Now, Martínez Rosas is fighting to create that world as executive director of United We Dream (UWD), the largest immigrant youth-led network in the U.S., since 2020. In the role, the 37-year-old has fought to preserve Deferred Action for Childhood Arrivals (DACA). Established in 2012, the federal policy protects Dreamers, undocumented immigrants who came to the U.S. as children, from deportation and allows them to work legally. Recent increases in administrative delays have created additional hurdles for DACA recipients. The program has also faced repeated challenges in the courts. Still, as of 2025, more than 500,000 people are enrolled. “I'm really proud of having been able to drive the strategy that has defended the DACA program that has impacted millions of lives and industries here in the U.S.,” she says.

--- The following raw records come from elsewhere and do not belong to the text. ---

Nb$_5$Zn [Pmmn], Zn–Nb exchange defect, charge: 0 / ML-r²SCAN / ΔE for site exchange of a nearby atom pair: 0.27 eV
Sr$_3$CaSn$_2$Ge$_6$O$_{20}$ [P2/m], Sr–Ge exchange defect, charge: 0 / ML-r²SCAN / ΔE for site exchange of a nearby atom pair: 4.55 eV
Y3BiO3 [C2/m], Bi and Y on each other's sites, charge: 0 / ML-r²SCAN / ΔE for site exchange of a nearby atom pair: 6.11 eV
Zr3RuO8 [Immm], Ru and Zr on each other's sites, charge: 0 / ML-r²SCAN / ΔE for site exchange of a nearby atom pair: 0.33 eV
UCoHf4 [P-62m], Hf and Co on each other's sites, charge: 0 / ML-r²SCAN / ΔE for site exchange of a nearby atom pair: 2.06 eV
AgCd$_2$AlS$_4$ [Pmn2$_1$], Ag–Cd exchange defect, charge: 0 / ML-r²SCAN / ΔE for site exchange of a nearby atom pair: 0.36 eV
Zr$_5$Ga$_3$C [P6$_3$/mcm], Ga–Zr exchange defect, charge: 0 / ML-r²SCAN / ΔE for site exchange of a nearby atom pair: 2.64 eV
Ag$_3$NWO$_3$ [R3c], N–O exchange defect, charge: 0 / ML-r²SCAN / ΔE for site exchange of a nearby atom pair: 1.72 eV
Zr$_5$P$_2$Te$_4$ [R$\bar{3}$m], Te–P exchange defect, charge: 0 / ML-r²SCAN / ΔE for site exchange of a nearby atom pair: 1.71 eV
La$_3$Ge [P4$_2$/n], Ge–La exchange defect, charge: 0 / ML-r²SCAN / ΔE for site exchange of a nearby atom pair: 2.78 eV
K3NbO4 [I-43m], K and Nb on each other's sites, charge: 0 / ML-r²SCAN / ΔE for site exchange of a nearby atom pair: 3.69 eV
BaCaBe$_2$Ir$_2$ [P$\bar{3}$m1], Ca–Ir exchange defect, charge: 0 / ML-r²SCAN / ΔE for site exchange of a nearby atom pair: 3.66 eV
ErZn$_{11}$Ga [P$\bar{1}$], Ga–Zn exchange defect, charge: 0 / ML-r²SCAN / ΔE for site exchange of a nearby atom pair: -0.05 eV
BaRa$_2$Pt$_6$S$_{12}$ [P2$_1$/m], Ra–S exchange defect, charge: 0 / ML-r2SCAN+rVV10 / ΔE for site exchange of a nearby atom pair: 4.27 eV
zirconium trialuminide [I4/mmm], Al–Zr exchange defect, charge: 0 / ML-r²SCAN / ΔE for site exchange of a nearby atom pair: 2.65 eV
Zr2NTe2 [P-3m1], Te and Zr on each other's sites, charge: 0 / ML-r²SCAN / ΔE for site exchange of a nearby atom pair: 6.52 eV
NiAu [Pm$\bar{3}$m], Ni–Au exchange defect, charge: 0 / ML-r²SCAN / ΔE for site exchange of a nearby atom pair: 0.35 eV
Mg$_2$SnGeP$_4$ [I$\bar{4}$], Ge–Sn exchange defect, charge: 0 / ML-r²SCAN / ΔE for site exchange of a nearby atom pair: 0.11 eV
double perovskite Sr$_2$YbIrO$_6$, Yb–Ir exchange defect, charge: 0 / ML-r²SCAN / ΔE for site exchange of a nearby atom pair: 1.89 eV
Sn$_8$Bi [I4/mmm], Sn–Bi exchange defect, charge: 0 / ML-r²SCAN / ΔE for site exchange of a nearby atom pair: 0.01 eV
TbCr$_2$Si$_2$ [I4/mmm], Si–Cr exchange defect, charge: 0 / ML-r²SCAN / ΔE for site exchange of a nearby atom pair: 2.50 eV
B$_8$Sb$_3$As$_4$P [Pmc2$_1$], B–As exchange defect, charge: 0 / ML-r²SCAN / ΔE for site exchange of a nearby atom pair: 1.99 eV
Y$_5$In$_3$Si$_3$Ge$_2$ [P6$_3$/mcm], Si–Y exchange defect, charge: 0 / ML-r²SCAN / ΔE for site exchange of a nearby atom pair: 3.45 eV
Y$_2$NiP$_3$ [P6/mmm], Ni–P exchange defect, charge: 0 / ML-r²SCAN / ΔE for site exchange of a nearby atom pair: 2.25 eV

Amid a significant increase in immigration enforcement across the U.S., some DACA recipients have been detained, or even deported, despite having active DACA protections. So in the past year, Martínez Rosas steered UWD to help millions of young people organize protests, advocate against deportations, and assist immigrants facing removal. With over 1.2 million members nationwide and more than 100 local groups, UWD’s recent work has ranged from members in New Mexico advocating to shut down detention centers to counterparts in Connecticut organizing for health care access for immigrants. The organization also offers comprehensive resources, including guides to knowing your civil rights in your homes and communities filing a DACA renewal request (which must be done every two years), or traveling safely while enrolled in the program. 

In October, UWD partnered with the American Civil Liberties Union and the Abundant Futures Fund to launch the Defending Our Neighbors Fund, which has raised over $14 million to provide legal support for immigrants across the country through existing groups, offering legal representation and supporting community bond funds.

Martínez Rosas sees her organization’s work as one part of achieving a larger goal: creating a more hopeful future for young Dreamers. “The members of United We Dream have come to see citizenship as a foundational infrastructure for a functioning democracy; you can't build a stable economy on exclusion,” she says. “For me, this idea of citizenship is really about belonging—and a belonging that creates stability for families, for kids, for society.”